Kacey Doran, Childhood Studies (PhD)
Faculty Advisor: Dr. Meredith Bak
Nintendo’s Legend of Zelda series has had one of the greatest impacts on global gaming. Like most other games of its prominence, less work has been done on the female and nonbinary player’s connection with the game than their male counterparts. Additionally, the relationship between players and rideable characters, like the horse Epona from the franchise, aren’t afforded the same attention as other elements of narrative and gameplay. My paper and presentation will consider if, as in media before it, there is a connection between girl players and Epona in the Legend of Zelda videogames. I will review fan art, promotional materials, qualitative interviews, and cutscenes from both the original Nintendo 64 releases and the Nintendo DS 3D re-releases of The Legend of Zelda: Ocarina of Time (1998; 2011) and The Legend of Zelda: Majora’s Mask (2000; 2015). Additionally, I will review literature on girls and horses in children’s literature, film, and companion animals in videogames.
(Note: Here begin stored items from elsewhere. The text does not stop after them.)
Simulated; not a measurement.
{"formula": "(NH4)2Pd(C2O4)2·2H2O", "space_group": "P2_1/c", "property": "effective masses", "method": {"name": "r²SCAN+rVV10 without spin–orbit coupling or phonons, as the bare bands' conductivity masses, averaged over each edge's carriers at 300 K", "program": "The DFT code and BoltzTraP2 26.3.1"}, "notes": ["A carrier's mass is the harmonic mean over directions.", "The distance to the next band is the least at one k-point, among the states within 0.1 eV of the edge.", "A density-of-states mass gives the effective density of states at 300 K, and can lie under the conductivity mass where a band isn't parabolic.", "Values are capped at 50 mₑ. A heavier mass is only rough, and the interpolation's noise can make it far too light.", "Coordinates of k are in the reciprocal axes of the conventional cell.", "The remaining notes are on the crystal's structure and ground state.", "In a crystal of molecules, the gap in r²SCAN+rVV10 was typically 35 to 45% narrower than by G₀W₀ in our tests."], "caution": "Some of these results are doubtful; see the notes after them.", "structure": {"cell": {"a": 6.561, "b": 13.879, "c": 6.019, "beta": 107.75}, "sites": [["N", "4e", 0.4286, 0.1502, 0.0203], ["H", "4e", -0.0189, 0.2641, 0.4865], ["H", "4e", 0.1127, 0.1742, 0.4672], ["H", "4e", 0.3009, 0.1885, 0.0443], ["H", "4e", 0.3801, 0.11, 0.8701], ["H", "4e", 0.4604, 0.7009, 0.4889], ["H", "4e", 0.5028, 0.6061, 0.3398], ["Pd", "2a", 0, 0, 0], ["C", "4e", 0.2502, 0.5094, 0.962], ["C", "4e", 0.2672, 0.6091, 0.8559], ["O", "4e", 0.1048, 0.2264, 0.5722], ["O", "4e", 0.1322, 0.0531, 0.3228], ["O", "4e", 0.1704, 0.6176, 0.6352], ["O", "4e", 0.3488, 0.006, 0.6681], ["O", "4e", 0.3708, 0.6726, 0.9813]], "relaxed_in": "r²SCAN+rVV10", "starting_structure": "a measured one from the Crystallography Open Database"}, "values": {"electron_mass_mₑ": "over 50", "electron_masses_by_direction_mₑ": {"at 16° from [101]": "over 50", "along b": "over 50", "at 11° from [10−1]": "over 50"}, "electron_density_of_states_mass_mₑ": 35, "effective_density_of_conduction_states_at_300_K_per_cm3": 5.1e+21, "conduction_bottom_at": "zone-boundary point k = (0.5, 0, 0)", "distance_to_the_next_conduction_band_eV": 0.0, "hole_mass_mₑ": 13, "hole_masses_by_direction_mₑ": {"along c": 5.7, "along b": 20, "normal to the bc plane": "over 50"}, "hole_density_of_states_mass_mₑ": 13, "effective_density_of_valence_states_at_300_K_per_cm3": 1.1e+21, "valence_top_at": "zone-boundary point k = (0.5, 0, 0)", "distance_to_the_next_valence_band_eV": 0.0}, "ground_state": {"method": "r²SCAN+rVV10", "program": "dft", "energy_above_hull_meV_per_atom": 79, "magnetic_order": "none"}, "notes_on_the_results": {"notes": ["Electrons, whose edge lies at the zone-boundary point k = (0.5, 0, 0): 140 mₑ at 16° from [101], 650 along b and 1800 at 11° from [10−1], with a harmonic mean of 320. Their density-of-states mass, with all bands and valleys, is 34.6 mₑ. At the edge's own wavevector, the next band lies 0.01 eV higher. Among the states within 0.1 eV of the edge, that vertical distance falls to zero.", "Holes, whose edge lies at the zone-boundary point k = (0.5, 0, 0): 5.72 mₑ along c, 19.9 along b and 66 normal to the bc plane, with a harmonic mean of 12.5. Their density-of-states mass, with all bands and valleys, is 12.7 mₑ. At the edge's own wavevector, the next band lies 0.07 eV lower. Among the states within 0.1 eV of the edge, that vertical distance falls to zero.", "With spin–orbit coupling the valence top is at Γ, so the holes' masses may differ from these.", "The remaining notes are on the crystal's structure and ground state.", "Its volume ends 7% smaller than in the measured structure from which it began. The calculation leaves out thermal and zero-point expansion."], "on_the_method": {"known_error": "We have no test on crystals of molecules or on bands as narrow as its electrons' and holes', whose masses depend strongly on the functional, and whose real carriers often hop as small polarons."}}, "run_times": {"this_property": ["r²SCAN+rVV10 single point with band energies, 5 runs (58 atoms, 18 k-points): from 10 s (bands at 2 k-points) to 4.2 min (bands at 320 k-points) on 16 vCPUs, summing to 8.8 min.", "BoltzTraP2, band interpolation and Boltzmann transport (58 atoms, 10 bands, 127 irreducible k-points): 3 s on 4 vCPUs (Intel Xeon).", "Together these used 2.4 vCPU-hours."]}}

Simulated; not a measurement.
{"formula": "HfZrC", "space_group": "P3m1", "property": "relaxed structure and formation energy", "method": {"name": "r²SCAN", "program": "dft", "known_error": "On alloys and other crystals with few anions or none in our tests, it missed measured formation enthalpies by 0.05 eV per atom and volumes by 1.5% on average. Its competing phases and elements may have used any of our builds. Put on one zero, their energies agreed within 0.13 meV per atom in nine of ten, but about one magnetic run in fifty ended in another state."}, "notes": ["A learned potential took the relaxation's first steps, and DFT finished it. No distortion of lower symmetry was looked for, except any that an order of spins or orbitals brings, so the crystal may be unstable against one.", "The values with spin–orbit coupling rest on a further run, with no atom moved. All the others leave it out.", "The hull is built from a list of measured and predicted phases of these elements, in the same method. Most of those were relaxed by a learned potential and then loosely by DFT, which in a few left the potential's cell as it was.", "In our tests the cohesive energies of 22 transition metals missed by 0.4 eV per atom on average, and a compound carries its elements' errors in proportion.", "The states at the Fermi level are averaged over about 0.1 eV.", "The formation energy is relative to hcp Hf, ω-Zr (lower in r²SCAN than its usual form) and graphite.", "Our list of phases has no other structure of this formula, so none was compared."], "values": {"formation_energy_eV_per_atom": -0.705, "energy_above_hull_meV_per_atom": 59, "cohesive_energy_eV_per_atom": 7.26, "band_gap_eV": 0.0, "states_at_fermi_level_per_eV_per_atom": 0.53, "unenhanced_sommerfeld_coefficient_mJ_per_K2_per_mol_of_atoms": 1.24, "density_g_per_cm3": 9.2, "volume_Å3_per_atom": 16.96, "magnetic_order": "none", "formation_energy_with_spin_orbit_eV_per_atom": -0.707, "band_gap_with_spin_orbit_eV": 0.0, "states_at_fermi_level_with_spin_orbit_per_eV_per_atom": 0.55, "dimensions_of_bonding": 3, "is_polar": true, "nearest_neighbours_Å": {"Hf–C": 2.27, "Zr–C": 2.3}, "neighbours": {"Hf": "3 C at 2.27 Å, 6 Zr (3 at 3.17 and 3 at 3.43 Å) and 6 Hf at 3.30 Å", "Zr": "3 C at 2.30 Å, 6 Hf (3 at 3.17 and 3 at 3.43 Å) and 6 Zr at 3.30 Å", "C": "3 Hf at 2.27 Å and 3 Zr at 2.30 Å [CHf₃Zr₃ octahedron]"}, "lowest_mixture_of_other_formulas": [{"formula": "Hf3C2", "space_group": "Fddd", "share_of_atoms": 0.5, "formation_energy_eV_per_atom": -0.929, "structure_is_from": "Alexandria"}, {"formula": "Zr2C", "space_group": "Fd-3m", "share_of_atoms": 0.4, "formation_energy_eV_per_atom": -0.741, "structure_is_by_analogy": true}, {"formula": "HfZr2", "space_group": "P6/mmm", "share_of_atoms": 0.1, "formation_energy_eV_per_atom": -0.03, "structure_is_from": "OQMD"}], "energy_above_that_mixture_meV_per_atom": 59}, "structure": {"cell": {"a": 3.304, "c": 5.38}, "sites": [["Hf", "1a", 0, 0, 0], ["Zr", "1b", "1/3", "2/3", 0.4696], ["C", "1c", "2/3", "1/3", 0.2291]], "relaxed_in": "r²SCAN", "before_relaxation": {"source": "a calculated one from the Alexandria database", "space_group": "P3m1", "cell": {"a": 3.309, "c": 5.395}, "sites": [["Hf", "1a", 0, 0, 0], ["Zr", "1b", "1/3", "2/3", 0.47], ["C", "1c", "2/3", "1/3", 0.2279]]}}, "notes_on_the_results": {"notes": ["Through its 3 C, Hf shares edges with 3 Zr, and corners with 6 Hf (Hf–C–Hf 93°) and 3 Zr. Through its 3 C, Zr shares edges with 3 Hf, and corners with 3 Hf and 6 Zr (Zr–C–Zr 92°).", "No lower state came from starting with parallel or opposed spins."]}, "run_times": {"relaxation_and_ground_state": ["The learned potential PET-MAD, first guess at the structure, which DFT may not use (3 atoms): 11 s on 4 vCPUs (AMD EPYC).", "r²SCAN single point, 9 runs: from 8 s (3 atoms, 756 k-points, light settings) to 42 s (6 atoms, 378 k-points, spin-polarised, light settings) on 4 vCPUs (AMD EPYC), summing to 2.5 min.", "r²SCAN single point (6 atoms, 576 k-points, spin-polarised, light settings): 15 s on 16 vCPUs (AMD EPYC).", "r²SCAN relaxation (3 atoms, 847 k-points, 7 steps): 18 s on 4 vCPUs (AMD EPYC).", "r²SCAN relaxation (3 atoms, 5,200 k-points, 4 steps): 14 s on 16 vCPUs (AMD EPYC).", "r²SCAN single point with band energies (3 atoms, 1,125 k-points, bands at 429 k-points): 16 s on 4 vCPUs (AMD EPYC).", "r²SCAN single point with density of states (3 atoms, 3,179 k-points): 30 s on 4 vCPUs (AMD EPYC).", "r²SCAN+SOC single point with density of states (3 atoms, 3,179 k-points): 17 s on 16 vCPUs (AMD EPYC).", "Together these used 27 vCPU-minutes."]}}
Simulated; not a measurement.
{"formula": "CsCe2Br7", "space_group": "Pnma", "property": "relaxed structure and formation energy", "method": {"name": "r²SCAN+U (U = 1 eV on Ce)", "program": "dft", "known_error": "On oxides and halides of Ce and uranium in our tests, it missed measured formation enthalpies by 0.04 eV per atom on average."}, "notes": ["A learned potential took the relaxation's first steps, and DFT finished it. No distortion of lower symmetry was looked for, except any that an order of spins or orbitals brings, so the crystal may be unstable against one.", "The hull is built from a list of measured and predicted phases of these elements, in the same method. Most of those were relaxed by a learned potential and then loosely by DFT, which in a few left the potential's cell as it was.", "The energies of the metals with a U, and of O₂, F₂ and Cl₂, each have a shift that is fitted to measured formation enthalpies.", "A label such as Ce1 counts that element's sites, in the structure's order.", "The formation energy is relative to bcc Cs, Ce's fitted energy and solid Br₂.", "Our list of phases has no other structure of this formula, so none was compared.", "The electrons with a U may settle in several states, and this is the lowest that a search found in this cell. The moment on Ce is the spin alone, without the orbital moment, which opposes the spin and is usually larger.", "In our tests on UO₂, CeO₂ and CeF₃, the gap in r²SCAN+U was about 1 to 3 eV too narrow (against the measured gaps in Chen and Kaltsoyannis, J. Phys. Chem. C 126, 11426, 2022; Lukens et al., Chemical Science, 2023; and Itoh et al., Journal of Luminescence, 2009).", "r²SCAN+U can choose the wrong magnetic order, or give one to a crystal that really has none."], "caution": "Some of these results are doubtful; see the notes after them.", "structure": {"cell": {"a": 14.091, "b": 7.636, "c": 13.926}, "sites": [["Cs", "4c", 0.0494, 0.25, 0.192], ["Ce", "4c", 0.2372, 0.25, 0.5381], ["Ce", "4c", 0.251, 0.25, 0.8397], ["Br", "4c", 0.3988, 0.25, 0.6849], ["Br", "8d", 0.1152, 0.0099, 0.4195], ["Br", "8d", 0.1275, 0.01, 0.9579], ["Br", "8d", 0.1742, 0.0035, 0.691]], "relaxed_in": "r²SCAN+U (U = 1 eV on Ce)", "before_relaxation": {"source": "a measured one from the Crystallography Open Database", "space_group": "Pnma", "cell": {"a": 13.666, "b": 7.571, "c": 13.86}, "sites": [["Cs", "4c", 0.0524, 0.25, 0.1908], ["Ce", "4c", 0.2333, 0.25, 0.5368], ["Ce", "4c", 0.2493, 0.25, 0.8387], ["Br", "4c", 0.4016, 0.25, 0.6834], ["Br", "8d", 0.1106, 0.0084, 0.4181], ["Br", "8d", 0.1263, 0.0089, 0.9575], ["Br", "8d", 0.1715, 0.0015, 0.6901]]}}, "values": {"formation_energy_eV_per_atom": -2.243, "energy_above_hull_meV_per_atom": 0, "band_gap_eV": 1.91, "gap_is_direct": true, "least_direct_gap_eV": 1.91, "density_g_per_cm3": 4.31, "volume_Å3_per_atom": 37.46, "magnetic_order": "ferromagnetic", "kind_of_order_is_decided_in_this_method": false, "net_moment_μB_per_formula_unit": 2.0, "dimensions_of_bonding": 3, "is_polar": false, "nearest_neighbours_Å": {"Ce–Br": 2.95, "Cs–Br": 3.78}, "neighbours": {"Cs": "12 Br at 3.78 to 4.35 Å", "Ce1 and Ce2": "7 Br at 2.95 to 3.06 Å", "Br1, Br3 and Br4": "2 Ce at 2.97 to 3.06 Å (88 to 104° apart) and 2 Cs at 3.81 to 4.35 Å", "Br2": "2 Ce at 2.95 and 3.01 Å (105° apart) and 1 Cs at 3.78 Å"}, "lowest_mixture_of_other_formulas": [{"formula": "CeBr3", "space_group": "P6_3/m", "share_of_atoms": 0.6, "formation_energy_eV_per_atom": -2.246, "structure_is_from": "the Materials Project"}, {"formula": "Cs2CeBr5", "space_group": "Pnma", "share_of_atoms": 0.4, "formation_energy_eV_per_atom": -2.199, "structure_is_by_analogy": true}], "energy_above_that_mixture_meV_per_atom": -16}, "measured": ["Measured at 200 K: a = 13.666 Å, b = 7.571 Å and c = 13.860 Å (Wu et al., Journal of Materials Chemistry C, 2015; COD 7234501). The relaxed volume is 4.5% larger. In the measured cell, the relaxed fractional coordinates put every atom within 0.07 Å of its measured place.", "Measured: volume 35.85 Å³/atom (200 K, diffraction)."], "notes_on_the_results": {"notes": ["The lowest orders that were compared lie within 1 meV per magnetic atom of each other, so in this method the crystal would order only below about 10 K, if at all, unless other pairs of spins couple more strongly.", "Through its 7 Br, each Ce shares a face with 1 Ce, and edges with 2 Ce. That count leaves out Cs.", "The relaxed crystal is itself among the listed phases, and the Materials Project or the COD lists a sample in its space group.", "The magnetic order is undecided, since the lowest states are too close to rank with confidence.", "Occupations of the f shells' natural orbitals, out of 1 for each spin, with U = 1 eV on Ce: Ce1, majority 1.00, 0.04, 0.02 × 2, 0.01 × 3 and minority 0.02, 0.01 × 6; Ce2, majority 1.00, 0.04, 0.02 × 2, 0.01 × 3 and minority 0.03, 0.02, 0.01 × 4, 0.00.", "The band gap is direct, at Γ. Both edges of the gap belong to the majority spin."]}, "run_times": {"relaxation_and_ground_state": ["The learned potential PET-MAD, first guess at the structure, which DFT may not use (40 atoms): 12 s on 4 vCPUs (AMD EPYC).", "r²SCAN+U single point, 44 runs: from 87 s to 17 min (both of those: 40 atoms, 12 k-points, spin-polarised, light settings) on 16 vCPUs (AMD EPYC), summing to 2.6 h.", "r²SCAN+U single point, 2 runs (40 atoms, 4 k-points, spin-polarised, light settings): 4.7 to 5.1 min each on 4 vCPUs (Intel Xeon).", "r²SCAN+U search for the lowest filling of the orbitals (40 atoms, 2 k-points, spin-polarised, light settings): 14 min on 16 vCPUs (AMD EPYC).", "r²SCAN+U search for the lowest filling of the orbitals (40 atoms, 2 k-points, spin-polarised, light settings): 4.8 min on 4 vCPUs (Intel Xeon).", "r²SCAN+U relaxation, 6 runs (40 atoms, spin-polarised): from 8.8 min to 18 min (both of those: 24 k-points, 2 steps) on 16 vCPUs (AMD EPYC), summing to 75 min.", "r²SCAN+U single point with band energies (40 atoms, 24 k-points, bands at 64 k-points, spin-polarised): 6.3 min on 32 vCPUs (AMD EPYC).", "r²SCAN+U single point with band energies (40 atoms, 24 k-points, bands at 7 k-points, spin-polarised): 6.5 min on 16 vCPUs (AMD EPYC).", "Together these used 71 vCPU-hours."]}}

My theoretical emphases will resemble that of Valerie Walkerdine and Henry Jenkins: cultural research on videogames that examine the interrelational and spacial elements of videogames. My work also engages with reflexivity akin to research on fan art and the girl/horse connection across media. Ultimately, I seek to add to add more perspectives that go beyond the one (heteronormative white male) currently dominating historical records of videogames and use multi-disciplinary strategies to show how audience and character relationships have evolved through different children’s media.